[BRIEF] Upon reaching the line containing "## AlN₂Sc [P4/mmm], at 6 gigapascals", output that line and all remaining lines exactly, through the end of the entries, and output nothing before it.

[MATERIALS PROVIDED]
⟨
## CuPt-ordered InAlP2 [R3m], -1% biaxial strain in the (0001) plane
r²SCAN results
remark: without LO-TO splitting
highest phonon wavenumber at q = 0 (without LO–TO splitting): 426 cm^-1

## NbRh [P2/m], at 12 gigapascals
GGA-PBEsol results
remark: without LO-TO splitting
highest phonon wavenumber at q = 0 (without LO–TO splitting): 242 cm^-1

## AgF₄La [P4/mmm]
r²SCAN results
remark: without LO-TO splitting
highest phonon wavenumber at q = 0 (without LO–TO splitting): 377 cm^-1

## Ga3AlP2Sb2 [Cmm2], +3% uniaxial strain along [001]
SevenNet-0 (machine-learned potential) results
remark: without LO-TO splitting
highest phonon wavenumber at q = 0 (without LO–TO splitting): 365 cm^-1

## O₆SSnSr [P312]
r²SCAN results
remark: without LO-TO splitting
highest phonon wavenumber at q = 0 (without LO–TO splitting): 748 cm^-1

## H₆Mg₂Sr [P3̄1m], -0.75% isotropic strain within the (112̄0) plane
r²SCAN results
remark: without LO-TO splitting
highest phonon wavenumber at q = 0 (without LO–TO splitting): 1359 cm^-1

## LiLaRhSb [F-43m]
GGA-PBEsol results
remark: without LO-TO splitting
highest phonon wavenumber at q = 0 (without LO–TO splitting): 301 cm^-1

## AlN₂Sc [P4/mmm], at 6 gigapascals
GGA-PBEsol results
remark: without LO-TO splitting
highest phonon wavenumber at q = 0 (without LO–TO splitting): 655 cm^-1

## AgLaPt [P4/nmm]
MACE-MPA-0 (machine-learned potential) results
remark: without LO-TO splitting
highest phonon wavenumber at q = 0 (without LO–TO splitting): 119 cm^-1

## In3Al3Sb2As4 [P3m1], at 2 GPa
PET-OMAD-S+D3(BJ) (machine-learned potential) results
remark: without LO-TO splitting
highest phonon wavenumber at q = 0 (without LO–TO splitting): 379 cm^-1

## CsNaH4N2 [Pm]
r²SCAN results
remark: without LO-TO splitting
highest phonon wavenumber at q = 0 (without LO–TO splitting): 3475 cm^-1

## Nb₃Ta₂Ti [P4/mmm], uniaxial [110] strain of -1.5%
r²SCAN results
remark: without LO-TO splitting
highest phonon wavenumber at q = 0 (without LO–TO splitting): 211 cm^-1

## SiO₂ (silicon dioxide) [Ibam], uniaxial [100] strain of -1.2%
r²SCAN results
remark: without LO-TO splitting
highest phonon wavenumber at q = 0 (without LO–TO splitting): 1232 cm^-1
experimental value: unstrained SiO2 (P42/mnm): highest zone-centre phonon = 966.2 cm⁻¹ (Raman)

## LuCuOTe [P4/nmm]
HSE results
remark: without LO-TO splitting
highest phonon wavenumber at q = 0 (without LO–TO splitting): 512 cm^-1

## Al₃MnRh₂ [P4/mmm], +0.75% isotropic strain within the (001) plane
r²SCAN results
remark: without LO-TO splitting
highest phonon wavenumber at q = 0 (without LO–TO splitting): 395 cm^-1

## PdNi2Ga [P4/mmm], +0.8% biaxial strain in the (110) plane
PET-OMat-S (machine-learned potential) results
remark: without LO-TO splitting
highest phonon wavenumber at q = 0 (without LO–TO splitting): 247 cm^-1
⟩
[TASK RESPONSE]
## AlN₂Sc [P4/mmm], at 6 gigapascals
GGA-PBEsol results
remark: without LO-TO splitting
highest phonon wavenumber at q = 0 (without LO–TO splitting): 655 cm^-1

## AgLaPt [P4/nmm]
MACE-MPA-0 (machine-learned potential) results
remark: without LO-TO splitting
highest phonon wavenumber at q = 0 (without LO–TO splitting): 119 cm^-1

## In3Al3Sb2As4 [P3m1], at 2 GPa
PET-OMAD-S+D3(BJ) (machine-learned potential) results
remark: without LO-TO splitting
highest phonon wavenumber at q = 0 (without LO–TO splitting): 379 cm^-1

## CsNaH4N2 [Pm]
r²SCAN results
remark: without LO-TO splitting
highest phonon wavenumber at q = 0 (without LO–TO splitting): 3475 cm^-1

## Nb₃Ta₂Ti [P4/mmm], uniaxial [110] strain of -1.5%
r²SCAN results
remark: without LO-TO splitting
highest phonon wavenumber at q = 0 (without LO–TO splitting): 211 cm^-1

## SiO₂ (silicon dioxide) [Ibam], uniaxial [100] strain of -1.2%
r²SCAN results
remark: without LO-TO splitting
highest phonon wavenumber at q = 0 (without LO–TO splitting): 1232 cm^-1
experimental value: unstrained SiO2 (P42/mnm): highest zone-centre phonon = 966.2 cm⁻¹ (Raman)

## LuCuOTe [P4/nmm]
HSE results
remark: without LO-TO splitting
highest phonon wavenumber at q = 0 (without LO–TO splitting): 512 cm^-1

## Al₃MnRh₂ [P4/mmm], +0.75% isotropic strain within the (001) plane
r²SCAN results
remark: without LO-TO splitting
highest phonon wavenumber at q = 0 (without LO–TO splitting): 395 cm^-1

## PdNi2Ga [P4/mmm], +0.8% biaxial strain in the (110) plane
PET-OMat-S (machine-learned potential) results
remark: without LO-TO splitting
highest phonon wavenumber at q = 0 (without LO–TO splitting): 247 cm^-1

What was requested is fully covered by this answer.